The issue is when a sagaRepository.add(saga) or a sagaRepository.commit(saga) on the call to persistProcessedSagas throws a exception that is not a AxonNonTransientException.

I fixed my particular case by changing a SagaStorageException to a SerializationException but that may not be allways possible.

This is 2.4.6 by the way, I don’t know if this version is still supported nor if this situation happens in 3.x as well.

Any other suggestion besides of what I did (that is not always possible to do ) is welcomed.

Cheers.

Hi,

The reason it’s going into a loop, is because it was unable to persist a Saga. In such case, it would mean you have potentially produced side-effects, but the state necessary to know that these have been produced (i.e. the saga state) cannot be saved. Axon 2 then goes into retry mode to ensure a Saga is not left in an inconsistent state. Naively rolling back a transaction will not work in most cases a Saga is involved.

Axon 3 deals with this problem differently. It provides error handlers that allow you to define the behavior of failing events. However, inability to save Saga state is a problem, no matter how much computing power or smart algorithms you throw at it…

Cheers,

Allard

Yes, I understand inconsistent Saga states is a problem, but having a non-transient error being retried is completely useless and it simply kills the app sooner or later. The use of final classes and private methods to handle this situations with no way to configure it’s behavior is less than optimal…

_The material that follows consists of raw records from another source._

Crystal  Space group  Case  Theory  Remark  Result
hcp Ru(0001) with an ordered adlayer of one O atom per two primitive surface cells  -  p(2×1) pattern, 13 Å² surface cell  r²SCAN  not checked against measurements; the layer's order was imposed  share of surface-reflected electrons that conserve k∥ 0.57; fraction of electron reflection that is interband 0.42
amorphous InGaZnO$_{4}$ generated with a cooling rate of 3 K/ps  -  Ga atom (bonded to 4 O; 3.93 Å from the defect) at an O vacancy holding one H (charge -1; as H on metal; the missing O was bonded to 1 In and 2 Ga; nearest metals Ga at 1.6 Å, In at 1.6 Å, Ga at 2.2 Å, In at 3.1 Å and Ga at 3.6 Å)  r²SCAN  such values missed their lab check; a learned potential made the glass; metals trap two of the electrons, and in HSE06 such forms are almost never as stable as charge +1  NQCC C_Q for Ga-71 25.7 MHz; EFG tensor asymmetry 0.31
clean Cu(111) surface  -  reaction Ru(EtCp)2 → C14H17Ru* + H* (by C-H scission; Ru(EtCp)2 = bis(ethylcyclopentadienyl)ruthenium) at a full inhibitor layer of pyridine (bound by pyridine → C5H4N* + ½ H2; 4.7 per nm²), less one molecule per cell,, lateral cell area: 1.48 nm²  rev-vdW-DF2//r²SCAN+rVV10  not checked against measurements  reaction energy from the separated reactants to the adsorbed products 0.97 eV
clean Si(001)-2×1, strained by −3.0% in its plane  -  reaction BH3(g) → BH2* + H* (dissociative adsorption) at the two atoms of one dimer (bare Si and bare Si), 2.22 nm² cell  rev-vdW-DF2//r²SCAN+rVV10  not checked against measurements  adsorption energy before reaction (negative if bound) -1.89 eV; energy of the product relative to the separated reactants -1.86 eV
amorphous In-Ga-Zn-O (In:Ga:Zn = 2:1:1)  -  O atom (bonded to 1 In, 2 Ga and 1 Zn; 2.05 Å from the defect) at interstitial H (charge -1; as a hydroxyl; nearest metals Ga at 2.4 Å, Zn at 2.6 Å, Ga at 2.6 Å, Ga at 2.6 Å and In at 2.9 Å)  r²SCAN  such values missed their lab check; a learned potential made the glass; the structure isn't a minimum in HSE06; metals trap two of the electrons, and in HSE06 such forms are almost never as stable as charge +1; includes a lasting rearrangement of the glass; the sign means little, as η is near 1  ¹⁷O quadrupolar coupling constant C_Q 2.18 MHz; EFG tensor asymmetry 0.95
an O vacancy holding one H in amorphous In-Ga-Zn oxide (In:Ga:Zn = 1:1:2)  -  -  HSE  a learned potential made the glass; not checked against measurements; leaves out levels buried in the valence band; some of its traps are shallow in r2SCAN, and may ionise in a larger cell  inter-site standard deviation of the occupied defect-state Kohn-Sham eigenvalue, charge -1 0.34 eV
2H-WSe2  P63/mmc  vacancy of W next to interstitial H, 2H polytype, at the measured lattice, charge -1, C2v symmetry, local vibrational mode: the 3rd highest of 3, a bend or wag of H across its bonds to W and W  RPBE  the ground state's spin is unsure; may depend on the cell's size and k-points  harmonic frequency ω 761 cm-1
perovskite SrTiO$_{3}$:Ca (4 Ca_Sr per 8 f.u.)  -  (001)-oriented film, +2% biaxial epitaxial strain, one SQS supercell, Pm symmetry, a$_{pc}$ ≤ b$_{pc}$  r²SCAN+rVV10  not checked against measurements; for one orientation of the dopants  cell parameter a 3.945 angstrom; b 3.945 angstrom; c-axis lattice constant 3.794 angstrom; cell volume per formula unit 59.04 Å³
amorphous Al$_{2}$O$_{3}$ bearing 7.2 OH groups per square nanometer  -  C atom (bonded to 2 N, and to Al of the surface) of intact adsorbed 1,3-dimethylimidazol-2-ylidene, surface concentration Γ = 0.90 nm⁻²  HSE06 ΔSCF on r²SCAN+rVV10 geometries  not checked against measurements; one small patch, and a learned potential made the glass; the surface is metastable, as it has a lower form  core-level C 1s binding-energy shift (relative to C bonded to 2 N in gaseous IMe) 1.30 eV
formation of SiH$_{2}$Cl and CH$_{3}$Cl from SiH$_{2}$Cl$_{2}$ and CH$_{3}$ via gas-phase abstraction  -  -  transition-state theory with Eckart tunneling on r²SCAN-D4//ωB97X-D3(BJ)  -  log₁₀ of the rate coefficient in cm³ molecule⁻¹ s⁻¹ at 100 °C in the high-pressure limit -28.8; log₁₀ of the rate coefficient in cm³ molecule⁻¹ s⁻¹ at 200 °C in the high-pressure limit -25.2; log₁₀ of the rate coefficient in cm³ molecule⁻¹ s⁻¹ at 300 °C in the high-pressure limit -22.8; log₁₀ of the rate coefficient in cm³ molecule⁻¹ s⁻¹ at 400 °C in the high-pressure limit -21.1
gaseous W(CO)5(OH2)  -  name: aquapentacarbonyltungsten  binary-encounter-Bethe (BEB) theory on Hartree-Fock orbitals with an ωB97M-V threshold  not checked against measurements; its ionization threshold is unsure; Hartree-Fock's electronic state may differ from DFT's  peak electron-impact total ionization cross section (TICS) 21.1 Å²; electron energy E$_{max}$ at peak ionization cross section 87 eV
(Mg, Mo)-codoped w-GaN with Mg on 12.5% and Mo on 4.17% of cation sites  -  cell and ions relaxed to zero stress, single Ga$_{40}$Mg$_{6}$Mo$_{2}$N$_{48}$ SQS cell  GGA-PBEsol  not checked against measurements  unit-cell parameter a 3.220 angstrom; c-axis lattice parameter 5.200 angstrom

In my case the repository is throwing a “duplicated primary key” error, and there’s little use in retry it, so if I have a minimum of controle about it I could decide what to do (update, change the PK, …) but like this my only solution is indeed to send the Saga to a inconsistent state.

Release 3 seems to go in the right way, yes.

Cheers.

Hi António,

sorry, I misread/misinterpreted non-transient in your previous mail. Indeed, it doesn’t make sense to retry on a non-transient error.
We are expecting to release a 2.4.7, so if you want to do a PR (into 2.4.x branch) to improve this, feel free to do so.

Cheers,

Allard